WHAT IS EXPECTED:
Use the text on programming the Motorola Radius GP300 to answer these questions.
(a) What color is the LED on the RIB-less cable that should be on when the 9V battery is connected?
(b) On Windows, with which three letters do the names of serial devices start?
(c) Which section of the DOSBox configuration file contains the line to be edited?

PAGE EXTRACT:
Yes, you got that right: Today, we’re going to program the old (but reliable) Motorola Radius GP300 – released more than 20 years ago around 1998, it’s older than me! Programming the radios isn’t that easy as they have to be programmed using a special MS-DOS software and using a “RIB-less” cable via RS232.

Two GP300 radios
… still transmitting. Well, or just receiving if you don’t own a license. 😉

Needed hardware

  • Motorola Radius GP300
  • PC/Laptop with RS232 serial interface
    • … or a RS232 to USB converter
  • 9V battery or lab bench power supply
  • RIB-less programming cable (for the GP300)
    You can buy those “adapters” on eBay pretty cheap.

Hardware setup

That’s the easy part: Connect everything. This includes the 9V battery with the VCC/GND wires, the DB9 serial port and the GP300 itself. You have to remove the GP300-battery and use the RIB-less “cable”.

GP300 Hardware Setup
From left to right: RS232-USB, 9V battery, GP300 with RIB-less cable

When connected to the 9V battery, the red LED on the RIB-less cable should be on.

Software setup

Finding the serial port

Find out the serial port. If you’re using Windows you might want to do that in the device manager (Win + R → devmgmt.msc) – serial devices start with COM and have a number at the end, e.g. COM3).

If you’re using Linux, you can read the syslog or enter ls /dev/ttyUSB* (if you’re using a USB adapter, if you use an internal port it might start with ttyS) in your terminal:

user@hostname:~$ ls /dev/ttyUSB*

Downloading and configuring DOSBox

As I mentioned earlier, we have to use MS-DOS to program the radios. Because of that, we’re going to use DOSBox.

Download it from and install it. If you’re using Linux, start DOSBox once – it generates the config file on the first start.

Opening the configuration file (dosbox.conf)

Go to Start → All Programs → DOSBox-{version} → Edit Configuration

The configuration file for DOSBox is stored in .dosbox/ your home directory:
Open the file with your favorite text editor.

Scroll down to the [serial] section in the file.
Edit the serial1 line so that it matches the following format:

serial1=directserial realport:COM1

Make sure that you use your real, physical COM port instead of COM1.

EXTRACTED DATA:
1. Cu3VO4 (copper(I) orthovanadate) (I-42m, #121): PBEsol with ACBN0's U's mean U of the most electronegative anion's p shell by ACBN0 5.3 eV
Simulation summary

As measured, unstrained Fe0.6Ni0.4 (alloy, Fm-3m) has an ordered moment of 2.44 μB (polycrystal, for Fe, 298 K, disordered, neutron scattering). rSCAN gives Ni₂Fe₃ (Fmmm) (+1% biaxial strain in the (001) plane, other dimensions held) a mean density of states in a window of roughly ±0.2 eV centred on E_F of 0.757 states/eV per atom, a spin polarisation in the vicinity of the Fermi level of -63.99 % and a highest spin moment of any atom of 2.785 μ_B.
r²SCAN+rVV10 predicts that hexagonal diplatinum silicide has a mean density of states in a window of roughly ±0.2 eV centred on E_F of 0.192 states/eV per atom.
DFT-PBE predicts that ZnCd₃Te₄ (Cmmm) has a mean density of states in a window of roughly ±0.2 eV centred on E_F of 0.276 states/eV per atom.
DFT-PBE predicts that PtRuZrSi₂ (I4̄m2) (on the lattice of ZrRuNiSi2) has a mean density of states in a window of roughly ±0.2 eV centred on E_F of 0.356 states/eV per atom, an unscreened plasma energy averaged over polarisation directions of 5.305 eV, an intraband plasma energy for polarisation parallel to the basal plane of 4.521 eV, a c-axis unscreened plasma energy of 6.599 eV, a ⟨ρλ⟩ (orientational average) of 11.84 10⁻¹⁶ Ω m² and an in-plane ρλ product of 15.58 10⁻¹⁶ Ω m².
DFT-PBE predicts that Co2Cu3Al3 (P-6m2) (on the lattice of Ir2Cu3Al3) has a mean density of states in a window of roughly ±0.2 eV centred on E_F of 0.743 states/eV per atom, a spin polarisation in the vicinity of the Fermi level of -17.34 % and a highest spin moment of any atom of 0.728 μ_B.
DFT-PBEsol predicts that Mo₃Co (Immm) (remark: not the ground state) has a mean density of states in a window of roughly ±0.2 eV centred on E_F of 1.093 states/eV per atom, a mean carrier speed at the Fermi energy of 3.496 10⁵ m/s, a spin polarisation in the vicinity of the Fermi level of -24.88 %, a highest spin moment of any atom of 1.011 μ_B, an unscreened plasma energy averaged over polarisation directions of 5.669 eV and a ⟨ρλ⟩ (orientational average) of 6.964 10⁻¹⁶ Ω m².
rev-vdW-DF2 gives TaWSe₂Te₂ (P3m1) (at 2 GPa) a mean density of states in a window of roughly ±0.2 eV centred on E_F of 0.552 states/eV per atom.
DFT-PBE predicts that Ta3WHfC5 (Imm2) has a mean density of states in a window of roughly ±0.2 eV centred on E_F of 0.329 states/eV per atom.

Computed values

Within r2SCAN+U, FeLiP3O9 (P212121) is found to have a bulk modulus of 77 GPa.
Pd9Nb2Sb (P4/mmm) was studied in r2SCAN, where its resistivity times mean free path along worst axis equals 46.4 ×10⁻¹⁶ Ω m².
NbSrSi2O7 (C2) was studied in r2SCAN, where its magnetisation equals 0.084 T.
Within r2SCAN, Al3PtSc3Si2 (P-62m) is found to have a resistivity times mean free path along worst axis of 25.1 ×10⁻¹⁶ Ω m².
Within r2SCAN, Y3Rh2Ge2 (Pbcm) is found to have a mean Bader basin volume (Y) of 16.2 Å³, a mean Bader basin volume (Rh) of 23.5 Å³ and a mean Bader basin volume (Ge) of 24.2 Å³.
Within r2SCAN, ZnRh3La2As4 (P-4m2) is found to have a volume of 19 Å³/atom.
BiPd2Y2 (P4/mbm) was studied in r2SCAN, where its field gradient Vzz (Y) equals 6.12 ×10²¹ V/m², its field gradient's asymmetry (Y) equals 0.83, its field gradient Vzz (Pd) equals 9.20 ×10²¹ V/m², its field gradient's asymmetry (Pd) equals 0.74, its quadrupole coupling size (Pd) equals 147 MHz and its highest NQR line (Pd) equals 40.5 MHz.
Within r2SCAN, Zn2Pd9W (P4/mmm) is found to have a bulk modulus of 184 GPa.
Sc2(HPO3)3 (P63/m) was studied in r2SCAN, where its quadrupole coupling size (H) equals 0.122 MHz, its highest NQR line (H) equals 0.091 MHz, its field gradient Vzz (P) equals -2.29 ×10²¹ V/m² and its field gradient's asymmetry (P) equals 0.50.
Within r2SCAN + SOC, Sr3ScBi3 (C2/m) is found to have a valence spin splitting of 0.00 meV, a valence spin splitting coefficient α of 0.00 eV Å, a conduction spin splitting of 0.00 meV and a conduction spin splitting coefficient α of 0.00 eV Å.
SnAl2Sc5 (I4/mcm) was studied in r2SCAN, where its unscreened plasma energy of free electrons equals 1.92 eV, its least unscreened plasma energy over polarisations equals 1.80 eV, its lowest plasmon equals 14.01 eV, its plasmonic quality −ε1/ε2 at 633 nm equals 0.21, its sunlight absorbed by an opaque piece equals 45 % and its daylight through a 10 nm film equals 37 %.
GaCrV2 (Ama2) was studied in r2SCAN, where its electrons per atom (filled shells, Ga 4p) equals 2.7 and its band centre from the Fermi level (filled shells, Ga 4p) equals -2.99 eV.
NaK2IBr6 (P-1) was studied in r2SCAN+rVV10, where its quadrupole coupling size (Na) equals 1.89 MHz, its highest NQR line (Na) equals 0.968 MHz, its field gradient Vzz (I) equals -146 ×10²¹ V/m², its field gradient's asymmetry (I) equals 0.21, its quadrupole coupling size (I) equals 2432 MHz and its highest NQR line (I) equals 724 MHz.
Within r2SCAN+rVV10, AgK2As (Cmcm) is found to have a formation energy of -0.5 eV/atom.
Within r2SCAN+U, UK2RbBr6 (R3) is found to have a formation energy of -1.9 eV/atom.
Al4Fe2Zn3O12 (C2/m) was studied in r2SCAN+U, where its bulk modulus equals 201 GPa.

SOLUTION TO THE EXERCISE:
(a) Red
(b) COM
(c) The [serial] section